Analysis: As Courts Back Biomass, Williams Feels the Heat…
Were Springfield at-large Councilor Bud Williams to find something to blame for the rising temperature in this year’s Council election, unfortunate serendipity should come to mind. Positive headlines aside—some real, others just text belching “progress”—discontent remains afoot in the Land of Springfield, permeating its competitive races.
That restive air might not have settled over Williams but for another event. Earlier this month, the Massachusetts Appeals Court turned down an appeal filed by opponents of the proposed biomass power plant, being developed by Palmer Renewable Energy. More litigation may follow, but the much-reviled plant seems closer than ever and Williams’s support for it and campaign contributions from the developers have put the veteran councilor on the defensive.
Longtime biomass opponent and at-large council candidate Jesse Lederman condemned the ruling and excoriated the council for not scrutinizing the project enough in 2008, approving its permit on a 7-2 vote. Had there been more due diligence, Lederman implied, history may have turned out differently.
Though the Council has undergone a wholesale change since then—the introduction of ward representation—some members from that 2008 vote remain, including Williams. Complicating matters further, then-Council President Williams presided over the biomass hearing and, as Lederman noted, received more than $5000 in campaign contributions from PRE’s owners, the Callahan family.
Williams left the Council in late 2009 after an unsuccessful mayoral bid, missing key biomass votes in 2010 and 2011. After his return in 2012, he did vote to continue the biomass appeal last year, but has affirmed his support for the project in the past week.
Campaign contributions rarely move the electorate, but Williams may have reason to fear this situation could be different. Special interests, many if not all outside of the city, have had outsized influence on Springfield for years, but city voters have registered disapproval in some cases.
After frustrating attempts to modernize pawn shop regulations in 2013, at-large Councilor Jimmy Ferrera got pegged as catering to owners at residents’ expense. He lost reelection that fall.
Ferrera had other political liabilities that contributed to his defeat, but Williams has not had the best year, either. Last December he offended—or at least bewildered—the Jewish community by invoking Christ at a menorah-lighting ceremony. He compounded the problem by suggesting his remarks—which were not part of the program—were appropriate because Christ is a central figure in his faith.
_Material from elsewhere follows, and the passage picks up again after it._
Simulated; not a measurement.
{"formula": "Cs2KGdCl6", "space_group": "Fm-3m", "property": "magnetic ordering temperature, exchange couplings and magnons", "method": {"name": "r²SCAN+rVV10 fit to collinear orders' energies, with a classical Monte Carlo", "program": "The DFT code and UppASD 6.0.2", "known_error": "Our tests had too few crystals with such spins to give its error."}, "notes": ["These values belong to the calculated collinear order, which may well not be the real one, and another order would have others.", "The couplings are from the energies of collinear orders, with the relaxed crystal held. 8 runs were made, in cells of up to 40 atoms. The k-meshes have 9 to 18 points.", "The remaining notes are on the crystal's structure and ground state.", "The gap of a halide in r²SCAN+rVV10 is typically 25 to 35% too narrow, by our tests.", "r²SCAN+rVV10 can choose the wrong magnetic order, or give one to a crystal that really has none."], "caution": "Some of these results are doubtful; see the notes after them.", "structure": {"cell": {"a": 11.133}, "sites": [["Cs", "8c", 0.25, 0.25, 0.25], ["K", "4a", 0, 0, 0], ["Gd", "4b", 0.5, 0.5, 0.5], ["Cl", "24e", 0.2626, 0, 0]], "relaxed_in": "r²SCAN+rVV10", "starting_structure": "a calculated one from the Alexandria database"}, "values": {"curie_temperature_K": null}, "ground_state": {"method": "r²SCAN+rVV10", "program": "dft", "energy_above_hull_meV_per_atom": 17, "magnetic_order": "ferromagnetic", "kind_of_order_is_decided_in_this_method": false}, "notes_on_the_results": {"notes": ["The fit is too poor for any of the figures below to be given as a value. Such a misfit comes from couplings of more than two spins, from orbitals that are filled differently in different orders, or from longer couplings than could be fitted.", "They are fitted to E = −Σ J e·e over pairs of unit vectors, so a positive J favours parallel spins. There is 1 coupling, out to 7.9 Å, which takes in those of longer bonds. The fit misses the energies by 0.00 meV per spin, where those energies span 0.02 meV per spin. The spins are Gd 7.0 μB, by the orders' net moments.", "No coupling reaches 0.01 meV, so its spins are as good as free, and there are no values.", "The remaining notes are on the crystal's structure and ground state.", "Another structure of this formula, one from our own calculations in space group P2_1/c, lies 12 meV per atom below the crystal.", "The magnetic order is undecided, since the lowest states are too close to rank with confidence. The spins lie 7.9 Å or more apart and hardly couple, so they would be paramagnetic at all but the lowest temperatures."]}, "run_times": {"this_property": ["r²SCAN+rVV10 single point, 4 runs (20 atoms, spin-polarised): from 27 s (16 k-points) to 51 s (18 k-points) on 4 vCPUs (Intel Xeon), summing to 2.4 min.", "r²SCAN+rVV10 single point, 4 runs (40 atoms, 9 k-points, spin-polarised): 16 to 28 s each on 16 vCPUs (Intel Xeon), summing to 81 s.", "Together these used 31 vCPU-minutes."]}}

All five at-large incumbents and five challengers are running, but prognosticators have deemed Williams among the more vulnerable. His gaffe last year, his reputation and Ferrera’s defeat have undermined presumptions of entrenchment. City political sources describe a more frantic Williams lobbying colleagues and other officials for support, belying his outward calm.
In July, Williams nonchalantly told WMassP&I that barring an at-large council preliminary, he would hold his kickoff for reelection later in the Fall.
After Lederman’s release, he publicly lashed out against the young challenger. On both Masslive and in radio interviews, he repeatedly accused Lederman of not having his facts straight. Unhelpfully, Masslive quoted him saying he was “not for sale.”
Nevertheless, Lederman’s computation of the Callahan family’s contributions to Williams is, if anything, conservative. Online records from the Office of Campaign & Political Finance state Williams received more than $6000 from the family since 2005, although Lederman explicitly stated he was only counting from 2008 when the permit was before the City Council. Notably the Callahans virtually stopped donating to campaigns after 2012.
Williams continued his defense on WHYN’s Adam Wright Show last week. He laid into Lederman after host Adam Wright asked a general question about the plant’s status. Williams claimed contributions from the Callahans came in over 20 years and that the permit was entirely unnecessary. PRE, Williams argued, suffered the special permit process only to codify conditions to which it had agreed.
That seems wrong, too. The recent appeals are about whether a permit is needed. Both the city law department and PRE’s attorneys have strongly implied in legal documents that the permit only became unnecessary after PRE changed its fuel from construction waste to green wood chips. That occurred well after the 2008 vote.
Williams correctly noted that other councilors’ campaigns have received PRE-linked money, but those that did collected a quarter of what Williams did.
That Williams went to such lengths to defend himself—accusing Lederman of simply “trying to make a name for himself” and attacking his youth (Lederman is 20)—shows he sees a threat. It is not unlike the antipathy he displayed toward then-candidate Justin Hurst in 2013.
What makes Williams’s fear even more significant is that he has one asset almost none of his opponents have save Councilor Timothy Rooke. Williams boasts a tremendous campaign war chest, brimming with $46,000. That puts him almost even with Mayor Domenic Sarno, who spent down his campaign funds before this month’s preliminary election.
Whether or not contributions from the Callahan family in any way influenced his vote and continued support for the project, this episode has become an invitation to review Williams’s campaign finances even more closely.